Holy Crosses (and Other Boomerangs)

The cross is probably one of the most, if not the most, iconic weapons within the Castlevania series. It has been featured in practically every game in the series since the very first title, Castlevania, came out in 1986. It stands along side the Vampire Killer, the Belmont family whip, as an expected piece of gear every vampire hunter in the series is supposed to wield.

What makes the cross so iconic? In part its probably the goofiness of it. While the whip, the axe, and the dagger all function as you'd expect as weapons, the cross is something else altogether. A holy item that you throw like a boomerang, traveling out before coming back to you, is a silly concept when you think of it, but so cool when done in practice. It's unlike any item of its era, making it so perfectly an identifying symbol of the series.

Yes, there have been other boomerangs in the series, but the cross stands in a class by itself. Powerful, effective, and oh so cool, it just doesn't feel like a proper Castlevania game without this item.

About Crosses:

Crosses in Combat

First appearing in the original Castlevania, the cross is a standard mainstay for the series. In most games it's function follows that of its first appearance: the cross will fly out in a straight line, hitting any targets in its path (sometimes twice if the target is big enough, or if it moves backwards). Once the cross hits a predetermined distance (usually the edge of the screen) it then flies back, hitting all enemies that cross its path again. This makes it a strong, multi-hit weapon that can deal a ton of damage, sometimes melting bosses even.

In rare instances the cross doesn't follow this behavior. In Haunted Castle, the cross only flies outwards in a straight line, not returning to the player after. In Castlevania: Harmony of Dissonance the cross only travels half the length of the screen, unless the player has the Nova Ring equipped, doubling its distance.

And then, with Castlevania: Symphony of the Night the series introduced the Grand Cross. Prior to this game, hero Richter Belmont could perform an item cross, sending cross spiraling out from him in a rotating pattern. Instead of that kind of "crash" though, or even a normal cross usage, Symphony gave Alucard a Grand Cross (although still referred to as just a "cross" in this game). Standing still, Alucard would become engulfed in a beam of light, giant crosses spiraling upwards around him, damaging all enemies on screen. It was a powerful attack, although it did use up a fair number of hearts.

From this game forward, the Grand Cross became a standard item crash for the base-level cross. Generally the item crash would follow the pattern of the Symphony cross: a large beam would engulf the hero, followed by crosses spiraling around them.
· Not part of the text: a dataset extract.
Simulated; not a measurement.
{"series": "Interstitials at interface 1, in a stack of amorphous HfO₂ between TiN(001) electrodes, by the element", "what_changes": "the element", "about": "These values are gathered from the members' own records, and the series may have further members that aren't given here. A pair of members is compared in the methods that have both. The methods disagree on it if two put it in opposite orders, each by more than any stated margin, and it's otherwise too close to tell if one is within that margin. Signs are counted likewise. A percentage is null where the mean size is within the margin. Agreement between methods doesn't show that they're right.", "quantities": [{"quantity": "the formation energy at the electrode's Fermi level, with atoms from their elements, in eV", "methods_and_checks": ["Plane-wave PAW DFT, with waves that fade out about a cutoff of 510 eV and end at 561, a shifted 2×2×1 k-mesh and 0.2 eV of Gaussian smearing, extrapolated to none. The meta-GGA r²SCAN relaxed all the atoms, and so did the screened hybrid HSE06 for a defect that was put over 3.5 Å into the oxide. The other values, with the meta-GGA LAK's and the GGA PBEsol's, are single points on r²SCAN's structures. Each functional's last run had a search for lower electronic states, and a free spin unless a note says otherwise. A hybrid gives the oxide the widest gap of these, and is the least suited to the metal. Against 10 measured barriers for electrons, in stacks with stoichiometric interfaces, HSE06 was 1.34 eV off on average (42% of their size), mostly too low. That failed our check, as it did no better between like cases than predicting no change. Against 8 measured barriers for electrons, in stacks with oxidised interfaces, HSE06 was 0.80 eV off on average (25% of their size), mostly too low. That failed our check, as it did no better between like cases than predicting no change. A defect's shift of the barrier had the measured sign in 9 of 9 cases in HSE06, as a median over sites, though 7 of those medians were under 0.1 eV. No formation energy or size of a shift was checked. The cell is neutral, so any charge on the defect comes from the electrodes, whose Fermi level sets it. Every value is for this cell's 8.6 × 10¹³ defects per cm², with no correction to a lone defect. Inside the oxide that density favours smaller charges, lowers a positive defect's levels and raises a negative one's. No value has vibrations or temperature. A rebuilt form of this clean stack lies 0.76 eV lower in r²SCAN, and a defect can set that off. Its electron barriers there are 1.09 and 1.07 eV, against 1.04 and 0.75 in the form used here."], "members": [{"member": "F, 1.7 Å from the electrode's outer plane at interface 1", "note": "In r²SCAN the bonding also changed over 5 Å from the defect (5 bonds), which is particular to this model, and the bands' shifts include that dipole. Atoms there moved by up to 0.9 Å, so in another cell the energy could differ by half an eV or more.", "HSE06": -4.13, "LAK": -4.57, "r²SCAN": -4.4, "PBEsol": -3.91}, {"member": "H, 1.6 Å from the electrode's outer plane at interface 1", "note": "In r²SCAN the bonding also changed over 5 Å from the defect (O207–Hf219, O208–Hf222 and Hf195–O242), which is particular to this model, and the bands' shifts include that dipole. Atoms there moved by up to 0.9 Å, so in another cell the energy could differ by half an eV or more. The barrier's shift is this form's, and not the defect's in general. In r²SCAN another form, in which no atom has left its site, is 1.13 eV higher, and at this cell's density shifts it by −0.06 eV instead of +0.27.", "HSE06": -0.61, "LAK": -0.82, "r²SCAN": -0.65, "PBEsol": -0.51}, {"member": "N, 2.2 Å from the electrode's outer plane at interface 1", "note": "In r²SCAN the added N has taken the site of O186, so the place and bonds given are an old site's. The atom in a new place is O186, 3.2 Å away and 4.2 Å from the electrode's outer plane at interface 1, in the amorphous HfO₂. In r²SCAN the bonding also changed over 5 Å from the defect (8 bonds), which is particular to this model, and the bands' shifts include that dipole. Atoms there moved by up to 1.0 Å, so in another cell the energy could differ by half an eV or more.", "HSE06": -1.21, "LAK": -1.55, "r²SCAN": -1.5, "PBEsol": -1.13}, {"member": "O, 1.7 Å from the electrode's outer plane at interface 1", "note": "In r²SCAN the added O has taken the site of O144, so the place and bonds given are an old site's. The atom in a new place is O144, 2.3 Å away and 3.9 Å from the electrode's outer plane at interface 1, in the amorphous HfO₂. In r²SCAN the bonding also changed over 5 Å from the defect (7 bonds), which is particular to this model, and the bands' shifts include that dipole.", "HSE06": -3.99, "LAK": -4.24, "r²SCAN": -4.18, "PBEsol": -3.76}], "agreement": {"margin": 0.05, "all methods": {"on_each_member's_sign": {"agree": 4, "disagree": 0}, "on_each_pair's_order": {"agree": 6, "disagree": 0}}, "LAK against HSE06": {"on_each_member's_sign": {"agree": 4, "disagree": 0}, "on_each_pair's_order": {"agree": 6, "disagree": 0}, "mean_difference": -0.31, "mean_absolute_difference_as_percent_of_the_mean_size": 12.5, "mean_absolute_difference_in_changes_between_members_as_percent_of_their_mean_size": 5.8}, "r²SCAN against HSE06": {"on_each_member's_sign": {"agree": 4, "disagree": 0}, "on_each_pair's_order": {"agree": 6, "disagree": 0}, "mean_difference": -0.198, "mean_absolute_difference_as_percent_of_the_mean_size": 7.9, "mean_absolute_difference_in_changes_between_members_as_percent_of_their_mean_size": 6.2}, "PBEsol against HSE06": {"on_each_member's_sign": {"agree": 4, "disagree": 0}, "on_each_pair's_order": {"agree": 6, "disagree": 0}, "mean_difference": 0.158, "mean_absolute_difference_as_percent_of_the_mean_size": 6.3, "mean_absolute_difference_in_changes_between_members_as_percent_of_their_mean_size": 4.3}}}, {"quantity": "the shift of the electron barrier at the nearer interface, in eV", "methods_and_checks": ["Plane-wave PAW DFT, with waves that fade out about a cutoff of 510 eV and end at 561, a shifted 2×2×1 k-mesh and 0.2 eV of Gaussian smearing, extrapolated to none. The meta-GGA r²SCAN relaxed all the atoms, and so did the screened hybrid HSE06 for a defect that was put over 3.5 Å into the oxide. The other values, with the meta-GGA LAK's and the GGA PBEsol's, are single points on r²SCAN's structures. Each functional's last run had a search for lower electronic states, and a free spin unless a note says otherwise. A hybrid gives the oxide the widest gap of these, and is the least suited to the metal. Against 10 measured barriers for electrons, in stacks with stoichiometric interfaces, HSE06 was 1.34 eV off on average (42% of their size), mostly too low. That failed our check, as it did no better between like cases than predicting no change. Against 8 measured barriers for electrons, in stacks with oxidised interfaces, HSE06 was 0.80 eV off on average (25% of their size), mostly too low. That failed our check, as it did no better between like cases than predicting no change. A defect's shift of the barrier had the measured sign in 9 of 9 cases in HSE06, as a median over sites, though 7 of those medians were under 0.1 eV. No formation energy or size of a shift was checked. The cell is neutral, so any charge on the defect comes from the electrodes, whose Fermi level sets it. Every value is for this cell's 8.6 × 10¹³ defects per cm², with no correction to a lone defect. Inside the oxide that density favours smaller charges, lowers a positive defect's levels and raises a negative one's. No value has vibrations or temperature. A rebuilt form of this clean stack lies 0.76 eV lower in r²SCAN, and a defect can set that off. Its electron barriers there are 1.09 and 1.07 eV, against 1.04 and 0.75 in the form used here."], "members": [{"member": "F, 1.7 Å from the electrode's outer plane at interface 1", "note": "In r²SCAN the bonding also changed over 5 Å from the defect (5 bonds), which is particular to this model, and the bands' shifts include that dipole. Atoms there moved by up to 0.9 Å, so in another cell the energy could differ by half an eV or more.", "HSE06": 0.25, "LAK": 0.25, "r²SCAN": 0.24, "PBEsol": 0.21}, {"member": "H, 1.6 Å from the electrode's outer plane at interface 1", "note": "In r²SCAN the bonding also changed over 5 Å from the defect (O207–Hf219, O208–Hf222 and Hf195–O242), which is particular to this model, and the bands' shifts include that dipole. Atoms there moved by up to 0.9 Å, so in another cell the energy could differ by half an eV or more. The barrier's shift is this form's, and not the defect's in general. In r²SCAN another form, in which no atom has left its site, is 1.13 eV higher, and at this cell's density shifts it by −0.06 eV instead of +0.27.", "HSE06": 0.28, "LAK": 0.29, "r²SCAN": 0.27, "PBEsol": 0.24}, {"member": "N, 2.2 Å from the electrode's outer plane at interface 1", "note": "In r²SCAN the added N has taken the site of O186, so the place and bonds given are an old site's. The atom in a new place is O186, 3.2 Å away and 4.2 Å from the electrode's outer plane at interface 1, in the amorphous HfO₂. In r²SCAN the bonding also changed over 5 Å from the defect (8 bonds), which is particular to this model, and the bands' shifts include that dipole. Atoms there moved by up to 1.0 Å, so in another cell the energy could differ by half an eV or more.", "HSE06": 0.69, "LAK": 0.68, "r²SCAN": 0.66, "PBEsol": 0.61}, {"member": "O, 1.7 Å from the electrode's outer plane at interface 1", "note": "In r²SCAN the added O has taken the site of O144, so the place and bonds given are an old site's. The atom in a new place is O144, 2.3 Å away and 3.9 Å from the electrode's outer plane at interface 1, in the amorphous HfO₂. In r²SCAN the bonding also changed over 5 Å from the defect (7 bonds), which is particular to this model, and the bands' shifts include that dipole.", "HSE06": 0.26, "LAK": 0.27, "r²SCAN": 0.25, "PBEsol": 0.23}], "agreement": {"margin": 0.02, "all methods": {"on_each_member's_sign": {"agree": 4, "disagree": 0}, "on_each_pair's_order": {"agree": 4, "disagree": 0, "too_close_to_tell": 2}}, "LAK against HSE06": {"on_each_member's_sign": {"agree": 4, "disagree": 0}, "on_each_pair's_order": {"agree": 4, "disagree": 0, "too_close_to_tell": 2}, "mean_difference": 0.0025, "mean_absolute_difference_as_percent_of_the_mean_size": 2.0, "mean_absolute_difference_in_changes_between_members_as_percent_of_their_mean_size": 5.2}, "r²SCAN against HSE06": {"on_each_member's_sign": {"agree": 4, "disagree": 0}, "on_each_pair's_order": {"agree": 4, "disagree": 0, "too_close_to_tell": 2}, "mean_difference": -0.015, "mean_absolute_difference_as_percent_of_the_mean_size": 4.1, "mean_absolute_difference_in_changes_between_members_as_percent_of_their_mean_size": 4.5}, "PBEsol against HSE06": {"on_each_member's_sign": {"agree": 4, "disagree": 0}, "on_each_pair's_order": {"agree": 4, "disagree": 0, "too_close_to_tell": 2}, "mean_difference": -0.0475, "mean_absolute_difference_as_percent_of_the_mean_size": 12.8, "mean_absolute_difference_in_changes_between_members_as_percent_of_their_mean_size": 11.2}}}]}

Castlevania: Aria of Sorrow introduced a version of the Grand Cross performed by Julius Belmont which created a flaming cross that rose from his body. This version was mimicked in Castlevania: Dawn of Sorrow (naturally) as well as by Richter as his cross item crash in Castlevania: Portrait of Ruin. It also was stylistically similar to the Blood Cross crash performed in Castlevania: Harmony of Despair.

Other Boomerangs:

First introduced in Haunted Castle, the boomerang is another weapon that has occurred, infrequently, throughout the series. Its first incarnation made it functionally similar to the dagger, flaying out linearly, and slowly, but not coming back to the hero (technically making not a real boomerang despite its shape).

It was Castlevania: Bloodlines that introduced the standard behavior for the boomerang: the item would travel out a distance forward, upwards at a slight angle, before the weapon would fly back, continuing along that slight, upward angle. This was then improved by the regular and fire boomerangs featured in Symphony of the Night, one-time-use items that would fly out, and then back at an upward angle, before finishing their overhead arc as they crossed downwards behind Alucard.

This arc was the behavior for Johnathan Morris's boomerang sub-weapon in Portrait of Ruin, both in its normal and mastered forms. it was also the behavior of the boomerang-like glyph, Redire, used by Shanoa in Castlevania: Order of Ecclesia.

Curiously, when Dawn of Sorrow introduced its own boomerang, that weapon flew in forward, without returning, much like the boomerang in Haunted Castle. This was likely in reference to that game. It's also the arc for the chakram in that game.

Notably, a chakram also was featured in Symphony of the Night, although this item flew in an arc and actually returned directly to Alucard so it could be thrown again (which is how you'd expect a normal boomerang to function in a video game). He could also equip two chakrams at the same time, allowing him to throw two of these at once.